She noted that she is aware of only five Jewish children from her town who survived, one of whom remained in Europe; two of whom also came to the U.S. but have since died; and one of whom who, although in the U.S., is 90 and not as active. Recognizing her own mortality, Friedman closed with a request of the audience.
“Please remember my story. There’s nobody else to tell it after I’m gone. I’m going to speak as long as I can, but please: Now that I’ve told you my story, it’s your story. Please share it with other people,” she said.

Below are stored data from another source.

Simulation summary

r²SCAN predicts that BLaNPt (space group P4/nmm, no. 129) has an electrons per atom (filled shells, La 5d) of 1.7, a band centre from the Fermi level (filled shells, La 5d) of -3.58 eV, an electrons per atom (filled shells, La 4f) of 0.2, a band centre from the Fermi level (filled shells, La 4f) of -2.92 eV, an electrons per atom (filled shells, Pt 5d) of 8.7 and a band centre from the Fermi level (filled shells, Pt 5d) of -4.52 eV.
r²SCAN predicts that Cu4Sc3Si2Sn2 (space group Immm, no. 71) has an electrons per atom (filled shells, Sn 5p) of 3.3, a band centre from the Fermi level (filled shells, Sn 5p) of -2.89 eV, an electrons per atom (filled shells, Si 3p) of 3.5 and a band centre from the Fermi level (filled shells, Si 3p) of -3.40 eV.
r²SCAN gives La3Rh2Ga3 (space group P-62m) an electrons per atom (filled shells, La 5d) of 2.0, a band centre from the Fermi level (filled shells, La 5d) of -2.22 eV, an electrons per atom (filled shells, La 4f) of 0.2, a band centre from the Fermi level (filled shells, La 4f) of -1.49 eV, an electrons per atom (filled shells, Rh 4d) of 8.4 and a band centre from the Fermi level (filled shells, Rh 4d) of -2.40 eV.
r²SCAN gives Ba2CuPt3Si4 (space group P-4m2, no. 115) an electrons per atom (filled shells, Ba 5p) of 6.0, a band centre from the Fermi level (filled shells, Ba 5p) of -12.86 eV, an electrons per atom (filled shells, Pt 5d) of 9.0, a band centre from the Fermi level (filled shells, Pt 5d) of -3.84 eV, an electrons per atom (filled shells, Cu 3d) of 9.7 and a band centre from the Fermi level (filled shells, Cu 3d) of -3.26 eV.
r²SCAN gives LuRuH4 (space group Ama2) an electrons per atom (filled shells, H 1s) of 1.1 and a band centre from the Fermi level (filled shells, H 1s) of -6.67 eV.
r2SCAN+U predicts that As2FeH6NO8 (space group P-1, no. 2) has an electrons per atom (filled shells, As 4s) of 0.5, a band centre from the valence band top (filled shells, As 4s) of -9.33 eV, an electrons per atom (filled shells, As 4p) of 1.2, a band centre from the valence band top (filled shells, As 4p) of -5.27 eV, an electrons per atom (filled shells, O 2p) of 5.0 and a band centre from the valence band top (filled shells, O 2p) of -3.03 eV.
r²SCAN gives Sr2Ni4Sn3Ge (space group P-4m2) an electrons per atom (filled shells, Ge 4s) of 1.6, a band centre from the Fermi level (filled shells, Ge 4s) of -8.50 eV, an electrons per atom (filled shells, Ge 4p) of 3.2 and a band centre from the Fermi level (filled shells, Ge 4p) of -2.89 eV.
r²SCAN gives Fe2O3Se2Sm2 (space group I4/mmm, no. 139) an electrons per atom (filled shells, Sm 5d) of 1.3, a band centre from the valence band top (filled shells, Sm 5d) of -4.32 eV, an electrons per atom (filled shells, Fe 3d) of 6.4, a band centre from the valence band top (filled shells, Fe 3d) of -3.14 eV, an electrons per atom (filled shells, O 2p) of 4.9 and a band centre from the valence band top (filled shells, O 2p) of -4.40 eV.
r²SCAN predicts that Ca2Ir2AlSn3 (space group Cm) has an electrons per atom (filled shells, Ir 5d) of 8.3, a band centre from the Fermi level (filled shells, Ir 5d) of -2.65 eV, an electrons per atom (filled shells, Al 3p) of 2.3, a band centre from the Fermi level (filled shells, Al 3p) of -3.13 eV, an electrons per atom (filled shells, Sn 5s) of 1.5 and a band centre from the Fermi level (filled shells, Sn 5s) of -7.71 eV.
r²SCAN gives Bi6O18RuTi3 (space group P1, no. 1) an electrons per atom (filled shells, Bi 6s) of 1.8, a band centre from the Fermi level (filled shells, Bi 6s) of -8.52 eV, an electrons per atom (filled shells, Bi 6p) of 1.3, a band centre from the Fermi level (filled shells, Bi 6p) of -4.02 eV, an electrons per atom (filled shells, Ti 3d) of 2.0 and a band centre from the Fermi level (filled shells, Ti 3d) of -3.58 eV.
r2SCAN+U gives Cs2H4O20P6U3 (space group C2/m, no. 12) an electrons per atom (filled shells, Cs 5p) of 6.0, a band centre from the valence band top (filled shells, Cs 5p) of -7.15 eV, an electrons per atom (filled shells, U 6d) of 1.4, a band centre from the valence band top (filled shells, U 6d) of -5.37 eV, an electrons per atom (filled shells, U 5f) of 2.6 and a band centre from the valence band top (filled shells, U 5f) of -0.92 eV.
r2SCAN+U+rVV10 gives CrI2 (space group Cmc21) an electrons per atom (filled shells, Cr 3d) of 4.7, a band centre from the valence band top (filled shells, Cr 3d) of -1.81 eV, an electrons per atom (filled shells, I 5p) of 5.4 and a band centre from the valence band top (filled shells, I 5p) of -2.67 eV.
r2SCAN+rVV10 predicts that AsCa5Sb2 (space group Pnma, no. 62) has an electrons per atom (filled shells, As 4p) of 5.0 and a band centre from the valence band top (filled shells, As 4p) of -2.46 eV.
r2SCAN+U predicts that barbosalite (Fe3H2O10P2) has an electrons per atom (filled shells, O 2p) of 5.1 and a band centre from the valence band top (filled shells, O 2p) of -4.48 eV.
r²SCAN gives LaZn2As2 (space group P-3m1) an electrons per atom (filled shells, As 4s) of 1.6, a band centre from the Fermi level (filled shells, As 4s) of -11.90 eV, an electrons per atom (filled shells, As 4p) of 4.3 and a band centre from the Fermi level (filled shells, As 4p) of -3.78 eV.
r²SCAN gives CrCuS4Ti (space group Ima2, no. 46) an electrons per atom (filled shells, S 3p) of 4.7 and a band centre from the Fermi level (filled shells, S 3p) of -3.75 eV.
r²SCAN predicts that Ni (space group Fm-3m, no. 225) has an electrons per atom (filled shells, Ni 3d) of 8.8 and a band centre from the Fermi level (filled shells, Ni 3d) of -2.42 eV.
r²SCAN gives Ba2CaPt4Sn3 (space group P-4m2, no. 115) an electrons per atom (filled shells, Sn 5p) of 3.1 and a band centre from the Fermi level (filled shells, Sn 5p) of -2.95 eV.
r²SCAN gives AlScZn4 (space group C2/m, no. 12) an electrons per atom (filled shells, Sc 3d) of 2.5, a band centre from the Fermi level (filled shells, Sc 3d) of -1.92 eV, an electrons per atom (filled shells, Zn 3d) of 10, a band centre from the Fermi level (filled shells, Zn 3d) of -7.73 eV, an electrons per atom (filled shells, Al 3p) of 3.2 and a band centre from the Fermi level (filled shells, Al 3p) of -3.57 eV.
r2SCAN+rVV10 gives CdHgS2 (space group Pnma, no. 62) an electrons per atom (filled shells, Hg 5d) of 9.9, a band centre from the valence band top (filled shells, Hg 5d) of -6.51 eV, an electrons per atom (filled shells, Cd 4d) of 10, a band centre from the valence band top (filled shells, Cd 4d) of -8.13 eV, an electrons per atom (filled shells, S 3p) of 5.1 and a band centre from the valence band top (filled shells, S 3p) of -2.52 eV.
r²SCAN predicts that BaF8Sr2 (space group Immm, no. 71) has an electrons per atom (filled shells, Ba 5p) of 5.9, a band centre from the Fermi level (filled shells, Ba 5p) of -8.69 eV, an electrons per atom (filled shells, F 2p) of 5.6 and a band centre from the Fermi level (filled shells, F 2p) of -1.64 eV.
r²SCAN gives HfTiZn2 (space group P4/mmm, no. 123) an electrons per atom (filled shells, Hf 5d) of 3.7, a band centre from the Fermi level (filled shells, Hf 5d) of -2.00 eV, an electrons per atom (filled shells, Ti 3d) of 3.1, a band centre from the Fermi level (filled shells, Ti 3d) of -1.48 eV, an electrons per atom (filled shells, Zn 3d) of 9.9 and a band centre from the Fermi level (filled shells, Zn 3d) of -7.29 eV.
r²SCAN gives PbCrIO6 (space group P312) an electrons per atom (filled shells, I 5p) of 1.5, a band centre from the valence band top (filled shells, I 5p) of -7.31 eV, an electrons per atom (filled shells, O 2p) of 4.9 and a band centre from the valence band top (filled shells, O 2p) of -3.71 eV.
r²SCAN predicts that Au3Ca2Ga4Sn (space group P-4m2, no. 115) has an electrons per atom (filled shells, Sn 5s) of 1.3, a band centre from the Fermi level (filled shells, Sn 5s) of -7.85 eV, an electrons per atom (filled shells, Sn 5p) of 2.8 and a band centre from the Fermi level (filled shells, Sn 5p) of -3.95 eV.
r²SCAN predicts that AsBi12O20 (space group I23, no. 197) has an electrons per atom (filled shells, Bi 6s) of 1.7, a band centre from the Fermi level (filled shells, Bi 6s) of -11.25 eV, an electrons per atom (filled shells, Bi 6p) of 1.4, a band centre from the Fermi level (filled shells, Bi 6p) of -6.26 eV, an electrons per atom (filled shells, As 4s) of 0.5 and a band centre from the Fermi level (filled shells, As 4s) of -11.43 eV.
r2SCAN+rVV10 gives C10H8FNO2S (space group P-1, no. 2) an electrons per atom (filled shells, N 2p) of 3.5, a band centre from the valence band top (filled shells, N 2p) of -2.60 eV, an electrons per atom (filled shells, S 3p) of 1.7, a band centre from the valence band top (filled shells, S 3p) of -6.76 eV, an electrons per atom (filled shells, F 2p) of 5.3 and a band centre from the valence band top (filled shells, F 2p) of -5.17 eV.
r²SCAN gives NiPt3Sc2Si4 (space group P-4m2, no. 115) an electrons per atom (filled shells, Si 3p) of 3.0 and a band centre from the Fermi level (filled shells, Si 3p) of -4.38 eV.
r²SCAN gives AlHf2Pd2 (space group P4/mbm, no. 127) an electrons per atom (filled shells, Hf 5d) of 2.9, a band centre from the Fermi level (filled shells, Hf 5d) of -2.68 eV, an electrons per atom (filled shells, Pd 4d) of 9.1, a band centre from the Fermi level (filled shells, Pd 4d) of -4.22 eV, an electrons per atom (filled shells, Al 3p) of 2.4 and a band centre from the Fermi level (filled shells, Al 3p) of -2.72 eV.
r²SCAN gives C3Mn2Sc4Zn3 (space group C2/c, no. 15) an electrons per atom (filled shells, C 2p) of 3.5 and a band centre from the Fermi level (filled shells, C 2p) of -2.99 eV.
r2SCAN+rVV10 predicts that AuSn2SeS3 (space group R-3m) has an electrons per atom (filled shells, Au 5d) of 9.6, a band centre from the valence band top (filled shells, Au 5d) of -3.64 eV, an electrons per atom (filled shells, Sn 5s) of 1.4, a band centre from the valence band top (filled shells, Sn 5s) of -7.34 eV, an electrons per atom (filled shells, Sn 5p) of 1.9 and an electrons per atom (filled shells, Se 4p) of 4.5.
r²SCAN predicts that IrLaP2 (space group R-3m, no. 166) has an electrons per atom (filled shells, La 5d) of 2.2, an electrons per atom (filled shells, La 4f) of 0.3, a band centre from the Fermi level (filled shells, La 4f) of -2.03 eV, an electrons per atom (filled shells, Ir 5d) of 7.9, a band centre from the Fermi level (filled shells, Ir 5d) of -3.71 eV and an electrons per atom (filled shells, P 3p) of 3.5.
r²SCAN gives AlIn2Ir2PdZr3 (space group Amm2, no. 38) an electrons per atom (filled shells, In 5s) of 1.1, a band centre from the Fermi level (filled shells, In 5s) of -6.28 eV, an electrons per atom (filled shells, In 5p) of 2.4, a band centre from the Fermi level (filled shells, In 5p) of -2.87 eV, an electrons per atom (filled shells, Al 3p) of 2.3 and a band centre from the Fermi level (filled shells, Al 3p) of -3.08 eV.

“If you ever meet people that tell you that it didn’t happen, that it’s all a made-up story, you know it happened. And especially the young people in the audience who will be going to high school, college and jobs, you’ll always meet somebody who says, ‘This is just a ridiculous thing. People don’t do this to other people.’ They do. And let me tell you, they do more than I could possibly even describe to you. It’s absolutely indescribable,” Friedman said. “Share it with anybody you can. That’s the greatest gift that you could give me.”
Established in 1988, the Hope Academy of Senior Professionals (HASP) that brought Auschwitz survivor Tova Friedman to campus is a voluntary, lifelong learning program designed to enrich the intellectual, cultural and social lives of its more than 750 retired members. Through a variety of classes, lectures, book discussions, service projects, special-interest groups and events, members pursue avenues of study and engage in the exchange of ideas. More information about HASP is available at hope.edu/hasp.
Friedman’s visit to Hope developed through her long-time connection with HASP member Milton Nieuwsma ’63 of Holland, Michigan. An Emmy-winning writer, Nieuwsma had interviewed her and two other women who had been among the children liberated — Frieda Tenenbaum and Rachel Hyams — for his 1998 book Surviving Auschwitz: Children of the Shoah, and wrote and co-produced a documentary with the same title based on the book and produced in 2005 by PBS affiliate by WGVU of Grand Rapids, Michigan. The film centers on Friedman and Tenenbaum as they returned to Auschwitz in the summer of 2004 accompanied by their own children and reflected on both their experience at the camp and their lives before and since.
She previously spoke at Hope in conjunction with a screening of Surviving Auschwitz: Children of the Shoah on Jan. 27, 2010, the 65th anniversary of her liberation from the Nazi death camp. The January 27 anniversary of the liberation of the Auschwitz-Birkenau camp was designated as International Holocaust Remembrance Day by the United Nations General Assembly in 2005.
The film was shown at Hope again on Oct. 9, to provide context in advance of her HASP-sponsored talk. The screening included a panel discussion with Nieuwsma; Ken Kolbe, who was the documentary’s executive producer and retired in 2021 as general manager for WGVU Public Media; and Phil Lane, who was director and cinematographer, and is director of content for WGVU Public Media. Following the Oct. 10 presentation, Nieuwsma also moderated a question-and-answer session with Friedman and her daughter, Taya, who is also in the film.